Aim of the exercise >>
What you give back should be exactly the opening lines of the data, ending with the line that contains "VSiTe (P4/nmm), relaxed in HSE06+D3(BJ)" and including it.

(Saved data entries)

_ _ _ _ _

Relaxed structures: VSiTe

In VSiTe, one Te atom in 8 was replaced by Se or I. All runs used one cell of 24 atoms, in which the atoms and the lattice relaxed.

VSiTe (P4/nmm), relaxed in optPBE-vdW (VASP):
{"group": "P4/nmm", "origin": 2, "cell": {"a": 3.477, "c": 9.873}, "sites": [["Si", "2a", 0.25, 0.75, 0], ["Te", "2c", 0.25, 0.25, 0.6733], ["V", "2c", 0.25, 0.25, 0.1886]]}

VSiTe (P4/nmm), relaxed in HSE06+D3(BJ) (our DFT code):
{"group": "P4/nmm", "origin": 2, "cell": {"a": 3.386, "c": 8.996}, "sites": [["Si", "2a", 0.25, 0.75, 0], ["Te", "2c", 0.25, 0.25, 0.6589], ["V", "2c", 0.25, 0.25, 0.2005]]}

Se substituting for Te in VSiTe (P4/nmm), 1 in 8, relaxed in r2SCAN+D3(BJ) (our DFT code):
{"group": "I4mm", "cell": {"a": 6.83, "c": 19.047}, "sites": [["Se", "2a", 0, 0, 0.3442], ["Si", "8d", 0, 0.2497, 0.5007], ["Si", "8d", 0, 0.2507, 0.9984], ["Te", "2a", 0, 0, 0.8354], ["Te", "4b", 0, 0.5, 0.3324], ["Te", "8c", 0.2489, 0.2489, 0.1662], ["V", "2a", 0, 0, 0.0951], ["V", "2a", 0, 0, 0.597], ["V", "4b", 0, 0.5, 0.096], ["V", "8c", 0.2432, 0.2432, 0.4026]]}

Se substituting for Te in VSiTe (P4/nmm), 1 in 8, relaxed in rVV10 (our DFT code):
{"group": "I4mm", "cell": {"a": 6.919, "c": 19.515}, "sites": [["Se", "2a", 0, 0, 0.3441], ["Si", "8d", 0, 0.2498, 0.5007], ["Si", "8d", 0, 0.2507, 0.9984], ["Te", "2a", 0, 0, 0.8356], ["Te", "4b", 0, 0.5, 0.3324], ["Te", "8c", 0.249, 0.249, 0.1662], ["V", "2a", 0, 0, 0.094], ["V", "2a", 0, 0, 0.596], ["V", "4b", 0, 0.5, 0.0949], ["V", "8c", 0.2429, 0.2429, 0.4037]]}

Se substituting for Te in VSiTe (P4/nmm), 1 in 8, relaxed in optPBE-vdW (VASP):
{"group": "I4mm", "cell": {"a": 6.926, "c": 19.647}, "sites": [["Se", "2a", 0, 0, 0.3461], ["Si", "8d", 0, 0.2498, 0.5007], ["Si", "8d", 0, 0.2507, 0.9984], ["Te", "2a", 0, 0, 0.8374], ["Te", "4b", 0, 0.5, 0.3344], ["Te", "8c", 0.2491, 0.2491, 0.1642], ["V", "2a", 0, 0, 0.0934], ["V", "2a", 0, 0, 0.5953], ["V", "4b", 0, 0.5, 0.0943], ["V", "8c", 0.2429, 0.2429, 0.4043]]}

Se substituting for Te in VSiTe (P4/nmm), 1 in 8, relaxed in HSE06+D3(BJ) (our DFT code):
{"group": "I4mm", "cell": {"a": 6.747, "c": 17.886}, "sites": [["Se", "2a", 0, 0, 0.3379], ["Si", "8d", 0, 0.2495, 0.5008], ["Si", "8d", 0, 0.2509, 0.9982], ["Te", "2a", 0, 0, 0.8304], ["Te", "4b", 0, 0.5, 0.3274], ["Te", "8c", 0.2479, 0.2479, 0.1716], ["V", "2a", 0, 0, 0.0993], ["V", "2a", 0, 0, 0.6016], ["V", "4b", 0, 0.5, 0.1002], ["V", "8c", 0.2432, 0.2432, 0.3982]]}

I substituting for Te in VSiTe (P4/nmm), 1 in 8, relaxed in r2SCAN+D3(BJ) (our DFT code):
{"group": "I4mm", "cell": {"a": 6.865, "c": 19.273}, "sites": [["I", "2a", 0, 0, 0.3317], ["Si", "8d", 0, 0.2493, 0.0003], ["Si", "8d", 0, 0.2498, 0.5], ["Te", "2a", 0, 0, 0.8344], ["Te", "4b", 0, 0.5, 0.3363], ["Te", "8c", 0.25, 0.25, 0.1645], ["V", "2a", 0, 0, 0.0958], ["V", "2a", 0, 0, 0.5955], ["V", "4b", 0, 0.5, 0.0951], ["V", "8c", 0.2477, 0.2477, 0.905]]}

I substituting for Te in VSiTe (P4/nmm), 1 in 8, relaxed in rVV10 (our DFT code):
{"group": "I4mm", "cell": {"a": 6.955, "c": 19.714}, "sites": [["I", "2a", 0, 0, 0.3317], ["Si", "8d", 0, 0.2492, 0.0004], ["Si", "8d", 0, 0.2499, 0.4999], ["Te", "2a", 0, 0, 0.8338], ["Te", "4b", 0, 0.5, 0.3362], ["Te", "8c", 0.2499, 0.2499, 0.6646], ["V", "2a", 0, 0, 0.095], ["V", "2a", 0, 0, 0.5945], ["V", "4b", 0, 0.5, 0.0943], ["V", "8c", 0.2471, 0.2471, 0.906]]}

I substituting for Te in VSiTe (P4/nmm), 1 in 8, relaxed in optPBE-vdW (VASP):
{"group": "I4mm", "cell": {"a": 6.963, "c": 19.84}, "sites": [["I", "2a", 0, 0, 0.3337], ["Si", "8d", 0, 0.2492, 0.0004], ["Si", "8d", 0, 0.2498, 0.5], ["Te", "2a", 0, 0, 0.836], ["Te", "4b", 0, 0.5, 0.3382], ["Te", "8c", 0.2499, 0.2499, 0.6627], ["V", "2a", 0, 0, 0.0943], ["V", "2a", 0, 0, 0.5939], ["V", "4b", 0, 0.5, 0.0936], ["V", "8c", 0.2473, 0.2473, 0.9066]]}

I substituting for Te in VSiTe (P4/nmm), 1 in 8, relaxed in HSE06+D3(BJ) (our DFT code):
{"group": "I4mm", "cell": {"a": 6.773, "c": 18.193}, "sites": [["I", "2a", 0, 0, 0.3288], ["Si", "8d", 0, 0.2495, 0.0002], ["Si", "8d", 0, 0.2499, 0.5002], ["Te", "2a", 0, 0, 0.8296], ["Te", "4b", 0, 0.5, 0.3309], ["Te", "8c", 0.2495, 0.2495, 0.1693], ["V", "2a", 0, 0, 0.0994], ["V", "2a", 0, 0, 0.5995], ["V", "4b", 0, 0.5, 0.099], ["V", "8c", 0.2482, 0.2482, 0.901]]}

_ _ _ _ _

Response below >>
Relaxed structures: VSiTe

In VSiTe, one Te atom in 8 was replaced by Se or I. All runs used one cell of 24 atoms, in which the atoms and the lattice relaxed.

VSiTe (P4/nmm), relaxed in optPBE-vdW (VASP):
{"group": "P4/nmm", "origin": 2, "cell": {"a": 3.477, "c": 9.873}, "sites": [["Si", "2a", 0.25, 0.75, 0], ["Te", "2c", 0.25, 0.25, 0.6733], ["V", "2c", 0.25, 0.25, 0.1886]]}

VSiTe (P4/nmm), relaxed in HSE06+D3(BJ) (our DFT code):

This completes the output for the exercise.